A Line in the Sand, American Arson’s debut full-length release, continues the narrative they began three EPs ago. With the release, this Detroit duo has proven they’re still not short on power and vision. Between Evan Baker’s robust vocals, Jesse Gentry’s relentless energy on the drums, and stacks and stacks of guitar amps, this record is driven by talent and the band’s purpose comes across effectively and poignantly.
The tough question for hardcore bands these days hangs heavy: What makes you stand out? For American Arson, the question can be answered a number of ways, so take your pick: Is it their minimalistic lineup? An authentic tribute to many genres of influence? The unique interplay between introspective lyrics and punk rock delivery? Together, these traits blend into a well-rounded, dynamic, and thoughtful full-length release.
Baker’s vocal versatility keeps the listener from boring, adjusting the scope of this record from moment to moment. It’s risky business touching on too many genres in one album for fear of losing your own unique entity; however, the way American Arson weaves in and out of their influences is natural and showcases the breadth of their vision.
A wide-reaching alternative vision it is. It starts with a focus on edgy electronic pop/rock on “The End,” expanding to traditional punk rock and post-hardcore elements on “Drop Your Daggers” and “Forever.” The lens wanders to spoken word in “Let Conviction Grow” and zooms back into pure rock n’ roll on their single, “Unbreakable.” And all the while, Gentry’s expressive drumming and blended harmonies tie it all together effortlessly.
While it’s clear that Baker’s gritty vocals are the apex of his skill set and one of the bands highlighting qualities, his prowess is paired with guitar chops and ear for tone is evident in the crunchy Orange sound in “Drop Your Daggers” and the low, trudging riffs during “The Water Will Rise” brings the album new layers of intensity. There is a more expansive skillset that’s not showcased here. Paired with the influence, it’s clear American Arson has more to mine.
The outlier of the album is the final track, “The King is Alive,” which does an effective job driving the record home as The Final Track with rolling cadences and organ synth pads that fill the space between the worshipful gang vocals, melodies, spoken word, and major tonality. While it’s bursting with freedom and celebration, it would have made more sense in the context of the whole album with even a short instrumental track that transitions the sound.

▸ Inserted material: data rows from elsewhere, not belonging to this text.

DFT results

C9H6O3W in P2_1/m by r2SCAN+rVV10 shifted to the HSE06 gap => refractive index at 589 nm (along b) 2.07, refractive index at 589 nm (at 27° from a) 2.10, refractive index at 589 nm (at 17° from c) 2.29
Ag2Mo2O7 in P-1 by HSE06 => calculated least direct gap 3.12 eV, calculated band gap with spin-orbit coupling 3.05 eV [lab value: smallest direct gap 2.71 eV (diffuse reflectance), band gap 2.63 eV (diffuse reflectance)]
C12H12BiBr3N2 in P-1 by r2SCAN+rVV10 => electrons per atom (filled shells, Bi 6s) 2.0, band centre from the valence band top (filled shells, Bi 6s) -9.02 eV, electrons per atom (filled shells, Bi 6p) 1.7, band centre from the valence band top (filled shells, Bi 6p) -2.91 eV, electrons per atom (filled shells, Br 4p) 5.5, band centre from the valence band top (filled shells, Br 4p) -1.25 eV
hafnium dichloride (HfCl2) in P2_1/m by r2SCAN => r2SCAN gap without the coupling 0.89 eV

First-principles data

VO3 (threefold site) adjacent to Ti in HfO2 with Δμ(O) = −3 eV | VASP (PBEsol, Makov-Payne) | optical depth of the first electron 2.40 eV | binding energy 0.485 eV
crystalline HfTi/a-HfO2 gate stack
functional: r²SCAN
remark: a learned potential made the glass; this method failed its lab check
effective work function: 3.621 eV

RhPb2–AlN(000-1) interface
functional: r²SCAN
interface energy E_int: 2.04 J m-2

Be–BP(110) interface
functional: r²SCAN
interface energy E_int: 2.22 J m-2

Ta2Se3(10-1)/Au(110)
functional: r²SCAN+rVV10
ideal work of separation (W_sep): 1.03 J m-2
shortest nearest-neighbour distance across the interface: 2.55 angstrom
work function difference (Ta2Se3 minus Au): -0.49 eV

Computed values

Compound & Space group & Case & Functional & Remark & Result & measured \\
\hline
Ga₄Al₃As₇ & R3m & - & r2SCAN & - & mean atomic volume 22.8 Å3/atom & - \\
ordered Si₀.₅Ge₀.₁₂₅Sn₀.₃₇₅ & R3m & - & PET-OMAD-S (machine-learned potential) & - & lowest Γ-point phonon frequency excluding acoustic modes (imaginary reported as negative) 26.04 1/cm & - \\
ZnMg3S3Se & R3m & - & PBEsol & - & lowest Γ-point phonon frequency excluding acoustic modes (imaginary reported as negative) 39.37 1/cm; ⟨ε∞⟩ 4.787; mean long-wavelength refractive index 2.188; optical birefringence (extraordinary minus ordinary) -0.034 & - \\
Li₂BeSi & F-43m & - & PBEsol & doubtful & static dielectric constant ε0 23.4 & - \\
ZnAlSbTe & R3m & -2% uniaxial strain along [1-100] & PBEsol & - & mean atomic volume 28.3 Å3/atom & - \\
TaRh & P2/m & - & PBEsol & - & mass per unit volume 15.28 g/cm3; mean nearest-neighbor separation 2.730 Å; cell length a 4.817 Å; b-axis lattice constant 2.822 Å; unit-cell edge length c 7.047 Å; conventional unit cell angle β 105.0 degrees & - \\
CaAl2SiSn & P3m1 & - & r2SCAN & - & N(E) within ~0.2 eV of EF 0.154 states/eV per atom; free-carrier plasma energy averaged over all directions 2.263 eV; ωp (basal plane) 2.619 eV; Drude plasma energy ħω_p along the c axis 1.280 eV; direction-averaged ρλ 55.32 10⁻¹⁶ Ω m²; in-plane ρλ product 42.80 10⁻¹⁶ Ω m² & - \\
ordered Mg₀.₄Hg₀.₂Zn₀.₄Te & R3m & +6.75% shear strain between [0001] and [11-20] & HSE06 & - & lowest Γ-point phonon frequency excluding acoustic modes (imaginary reported as negative) 17.50 1/cm & - \\
Pb₃Zn₂S₅ & R3m & - & r²SCAN+rVV10 & without LO-TO splitting & highest optical phonon frequency at Γ 359 1/cm & - \\
Hf₂Ga & I4/mmm & on the lattice of Ti2Ga & HSE06 & - & calculated energy gap 0.00 eV & unstrained Hf2Ga (C16 (Al2Cu type), I4/mcm): band gap 0 eV (a metal, no gap) \\
Ga₂NSb & Pmc2₁ & at 2 GPa & HSE06 & - & N(E) within ~0.2 eV of EF 0.124 states/eV per atom & - \\
MgNbNi₂ & P4/mmm & - & HSE06 & - & calculated energy gap 0.00 eV & - \\
Nb₃Co₂Mg₃ & P-62m & - & PBEsol & - & N(E) within ~0.2 eV of EF 0.726 states/eV per atom; VRH shear modulus G 44.82 GPa; Hill-averaged Young's modulus 120.6 GPa; C11 195.4 GPa; C12 94.42 GPa; C13 94.64 GPa & - \\
T-yttrium niobate & - & - & MACE-MPA-0 (machine-learned potential) & - & E_f -3.27 eV atom⁻¹ & - \\
B₂PAs & I-42d & -4.5% uniaxial strain along [110] & PBEsol+D3 & - & E_strain 30.69 meV per atom; uniaxial stress (+ tensile, − compressive) -17.87 GPa & - \\
L12 FePd₃ & - & +4.5% biaxial strain in the (110) plane, other dimensions held & SevenNet-l3i5 (machine-learned potential) & without LO-TO splitting & highest optical phonon frequency at Γ 213 1/cm & - \\
Rb₂NaCaF₆ & Fm-3m & at 6 GPa & HSE12s & - & N(E) within ~0.2 eV of EF 1.401 states/eV per atom & - \\
Ca₂Al₂In & Immm & on the lattice of Ca2Zn2In & rVV10 & - & N(E) within ~0.2 eV of EF 0.655 states/eV per atom & - \\
ordered ZnSn₀.₅Si₀.₅As₂ & I-42m & +0.8% biaxial strain in the (001) plane & HSE06 & - & mean atomic volume 23.6 Å3/atom & - \\
LiYTe₂ & P4/mmm & - & WC & - & calculated energy gap 0.00 eV & - \\
Ag3NbS4 & P-43m & - & PBEsol & - & bulk elastic modulus 30 GPa & - \\
BaAu₂SnS₂Se₂ & C2 & - & PBEsol & - & Au-site bond length averaged over the 5 nearest neighbours 2.773 Å & - \\
Hf₂Ti₂As & P-3m1 & - & r2SCAN & - & lowest Γ-point phonon frequency excluding acoustic modes (imaginary reported as negative) 78.28 1/cm & - \\
tricalcium silicate (Ca₃SiO₅) & P-43m & - & PBEsol & - & bulk elastic modulus 109 GPa & - \\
HSE06 on r2SCAN geometries gives an In atom (neighbours O at 2.07, 2.12, 2.18 and 2.34 Å; nearest metal Ga at 3.28 Å; 2.12 Å from the defect) with the most spin in its sphere at an O vacancy holding one H (charge 0; as H on metal; the missing O was bonded to 4 In; nearest metals In at 2.1 Å, In at 2.2 Å, In at 2.6 Å, In at 2.7 Å and Ga at 3.6 Å) in amorphous InGaZnO4 of low density (5.53 g/cm³) (remark: not checked against measurements; a learned potential made the glass; this method's Ga and In couplings were 30 to 70% too small in two measured radicals; the isotropic part lacks core polarization; this form is never the stable one in HSE06) an isotropic ¹¹⁵In hyperfine coupling of 2871 MHz, a principal ¹¹⁵In hyperfine value (smallest in size) of 2776 MHz, a principal ¹¹⁵In hyperfine value (middle in size) of 2779 MHz and a principal ¹¹⁵In hyperfine value (largest in size) of 3056 MHz.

{"formula": "In₂HfF₆", "sg": "P3̄m1", "xc": "DFT-HSE06", "calculated min. direct gap [eV]": 2.80}
{"formula": "Bi₂Mg₄O₉", "sg": "P3̄c1", "xc": "DFT-HSE06", "calculated min. direct gap [eV]": 2.85}
{"formula": "La₃YO₆", "sg": "R3̄", "xc": "DFT-HSE06", "calculated min. direct gap [eV]": 5.40, "mass density [g/cm3]": 5.75, "signed distance to the hull of all other phases (positive above) [meV/atom]": 1}
{"formula": "Mg₂TeSe", "sg": "R3m", "xc": "r2SCAN+rVV10", "calculated min. direct gap [eV]": 2.35}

## CoAl₃ in No. 136, (100) surface, d_slab = 12.4 Å
DFT-LDA results
remark: doubtful: it includes the strain energy of another functional's geometry
surface energy per unit area: 2.18 J/m^2

## K2HfH6 in P-62m, (10-10) surface, 16.3 Å film
revTPSS results
remark: doubtful: it includes the strain energy of another functional's geometry
surface energy per unit area: 0.40 J/m^2

## CaNi₂Ga₂ in No. 129, (100) surface, d_slab = 4.1 Å
HISS results
remark: doubtful: it includes the strain energy of another functional's geometry
surface energy per unit area: 1.01 J/m^2

## BaPd4Ge4 in I4/m, (001) surface, 9.5 Å film
DFT (PBEsol) results
surface energy per unit area: 0.80 J/m^2

## LaYBi in No. 139, (100) surface, d_slab = 8.9 Å
hybrid DFT (HSE06) results
remark: doubtful: it includes the strain energy of another functional's geometry
surface energy per unit area: 0.85 J/m^2

## TiMnSb in Pnma, (010) surface, 7.6 Å film
PET-OMat-S (machine-learned potential) results
surface energy per unit area: 1.19 J/m^2

## Sc₄PtCu₂Al in No. 166, (112̄0) surface, d_slab = 9.2 Å
hybrid DFT (HSE06) results
remark: doubtful: it includes the strain energy of another functional's geometry
surface energy per unit area: 1.34 J/m^2

## LaRuFeP₂ in No. 119, (100) surface, d_slab = 7.8 Å
DFT (PBEsol) results
surface energy per unit area: 1.81 J/m^2

## MgLaAu₄Zn₂ in No. 166, (101̄0) surface, d_slab = 6.4 Å
vdW-DF-cx results
remark: doubtful: it includes the strain energy of another functional's geometry
surface energy per unit area: 1.21 J/m^2

## Sc₂HfIn₃ in No. 123, (110) surface, d_slab = 8.9 Å
HSE12s results
remark: doubtful: it includes the strain energy of another functional's geometry
surface energy per unit area: 1.13 J/m^2

## Mg2AgInSe4 in Cm, (010) surface, 10.6 Å film
BLYP results
remark: doubtful: it includes the strain energy of another functional's geometry
surface energy per unit area: 0.29 J/m^2

## Zn₂Ge₃O₈ in No. 12, (100) surface, d_slab = 9.6 Å
rigid-ion Morse (force field) results
surface energy per unit area: 0.85 J/m^2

{"compound": "gaseous Ti(vinyl)Cl3", "system": "name: trichloro(vinyl)titanium", "method": "ωB97X-D3(BJ)", "Hirshfeld charge on the Ti atom [e]": 0.45, "Hirshfeld charge on the vinyl ligand [e]": -0.06, "Hirshfeld charge on each Cl atom [e]": -0.13}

Within HSE06+BSE, MgTl2Cl4 [C2/m] is found to have an electron–hole binding energy of the lowest direct excitonic state of 0.745 eV, a lowest dipole-allowed exciton energy of 3.867 eV and a BSE refractive index at 589 nm of 2.199.
Within HSE06 hybrid DFT, PbSbO2F [P21/m] is found to have a theoretical bandgap energy of 3.6 eV.
Within r²SCAN0, CZTS (Cu₂ZnSnS₄) [I4̄2m] (-1.5% uniaxial deformation along [100]) is found to have a theoretical Eg (direct) of 2.012 eV.
ditungsten nitride (W₂N) [Pmmn] was studied in LAK, where its theoretical bandgap energy equals 0.0 eV.
Sc4GaN5 [I4/m] was studied in r2SCAN meta-GGA, where its E_form equals -1.7 eV per atom.
magnesium lithium indium sulfide (Mg₂LiInS₄) [I4̄2m] was studied in HISS, where its theoretical bandgap energy equals 4.3 eV.
Within PBEsol+DMFT, intermetallic TiPt₄Al₃ [P4/mmm] is found to have a maximum long-time d-shell magnetic moment in the paramagnetic phase of 0.157 μB, a maximum instantaneous local moment of a d shell of 1.546 μB and a quasiparticle mass enhancement of 1.077.
Sc2ZnAl3 [R-3m] was studied in DFT (PBEsol), where its lowest zone-centre optic mode frequency (negative when imaginary) equals 118.3 cm⁻¹, its 300 K lattice-scattering resistivity in the basal plane equals 22.74 micro-ohm cm, its c-axis ρe-ph at 300 K equals 18.53 micro-ohm cm, its electron-phonon coupling parameter equals 0.297 and its electronic mean free path at T = 300 K equals 6.319 nm.
intermetallic CaYIr₂Ga [Imm2] (under +1.5% shear between [001] and [100]) was studied in HSE06 hybrid DFT, where its average DOS within approximately ±0.2 eV of the Fermi level equals 0.425 states/eV per atom, its strain energy per atom equals 0.655 meV per atom and its shearing stress equals 0.698 GPa.
Within PET-OMat-S+D3(BJ) (machine-learned potential), barium titanium niobium oxide (BaTiNb₂O₈) [P3̄m1] (-3% uniaxial deformation along [112̄0]) is found to have a volume of 17 Å3/atom.
Within DFT (PBEsol), CdZn3O4 [Pmm2] is found to have an elastic Debye temperature θD of 330.5 K.
intermetallic Sc₃NiAl₄ [Im3̄m] was studied in DFT-LDA, where its bulk elastic modulus equals 96 GPa.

When cyclo[C(CH<sub>2</sub>CH<sub>3</sub>)CH<sub>2</sub>CH<sub>2</sub>CH<sub>2</sub>CH<sub>2</sub>]* on Al/Ir-terminated IrAl(110) is calculated with rev-vdW-DF2, the q<sub>ads</sub> (Bader) is -0.19 e, the Δφ on adsorption at 1.02 nm² per adsorbate is -0.70 eV and the maximum harmonic vibrational wavenumber of the adsorbate is 3013 cm^-1.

Simulation summary

LDA gives the (0001) surface of hcp Li (space group P63/mmc) (15.0 Å film) a DOS near EF (about ±0.2 eV) of 0.523 states/eV per atom. PBE gives the C2 Si1 Ta1(11-20) surface (space group R3m) (4.8 Å thick) a DOS near EF (about ±0.2 eV) of 0.282 states/eV per atom. PW91 gives the MnP-type platinum monosilicide(100) surface (14.0 Å thick) a DOS near EF (about ±0.2 eV) of 0.297 states/eV per atom. LDA gives 1T-titanium(IV) selenide a DOS near EF (about ±0.2 eV) of 0.332 states/eV per atom and a mean Fermi speed of 4.293 10⁵ m/s. rSCAN gives the (0001) surface of TaGe2 (space group P6222) (11.4 Å film) a DOS near EF (about ±0.2 eV) of 0.565 states/eV per atom. PBE predicts that Nb1 O4 Ti1 (space group Cmmm) has a DOS near EF (about ±0.2 eV) of 0.596 states/eV per atom. r²SCAN predicts that the Ge1 Mo1 Si1(110) surface (space group I4mm) (11.6 Å thick) has a DOS near EF (about ±0.2 eV) of 0.493 states/eV per atom. rVV10 gives a two-dimensional (2D) nanosheet of Hf1 Se2 Ta1 Te2 (space group Pm) (1L nanosheet) a DOS near EF (about ±0.2 eV) of 0.508 states/eV per atom. optB86b-vdW predicts that a thin film exposing the (311) face of Al (aluminium) (approximately 11 Å thick, with Ag on the outermost Al sites) (remark: doubtful) has a DOS near EF (about ±0.2 eV) of 0.385 states/eV per atom. When MnSi (P213) is measured, the ordered moment is 0.4 μB (cubic B20, for Mn, 0 K). PBEsol gives FeSi-type manganese silicide a DOS near EF (about ±0.2 eV) of 0.658 states/eV per atom, a degree of spin polarisation around EF of -46.25 % and a largest on-site spin moment of 1.011 Bohr magnetons. LDA gives the Hg1 Mg1 S2(110) surface (space group P4/mmm) (13.6 Å thick) a DOS near EF (about ±0.2 eV) of 0.224 states/eV per atom. PBEsol predicts that the (110) surface of LiAg2Cd (space group Fm-3m) (6.9 Å film) (remark: doubtful) has a DOS near EF (about ±0.2 eV) of 0.381 states/eV per atom. PBE predicts that a two-dimensional (2D) nanosheet of Hf2 Se6 Ti1 (space group R-3) (thickness of 2 layers) (remark: doubtful) has a DOS near EF (about ±0.2 eV) of 0.095 states/eV per atom. PBEsol gives Ge1 Pd2 Si1 (space group Pmc2_1) a DOS near EF (about ±0.2 eV) of 0.238 states/eV per atom. PBEsol gives the Co1 Fe1 Ni1(010) surface (space group Imm2) (5.3 Å thick) a DOS near EF (about ±0.2 eV) of 1.244 states/eV per atom, a degree of spin polarisation around EF of -69.77 % and a largest on-site spin moment of 2.824 Bohr magnetons. PBEsol gives the (001) surface of WGe2 (space group I4/mmm) (4.1 Å film) a DOS near EF (about ±0.2 eV) of 1.162 states/eV per atom.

With a clear message of love, unity, and ultimate victory, A Line in the Sand is an anthem of hope and a cry for light in a world built with shadows. American Arson may be just a duo, but their ability for impact doesn’t get short-changed on this debut. Despite its expansive influences, the band still has room to grow into their skillset and sharpen some edges, something that will no doubt come with songwriting maturity. It’s a record that proves the strength of any art starts with the embers and grows with all the voices that join in on the other end.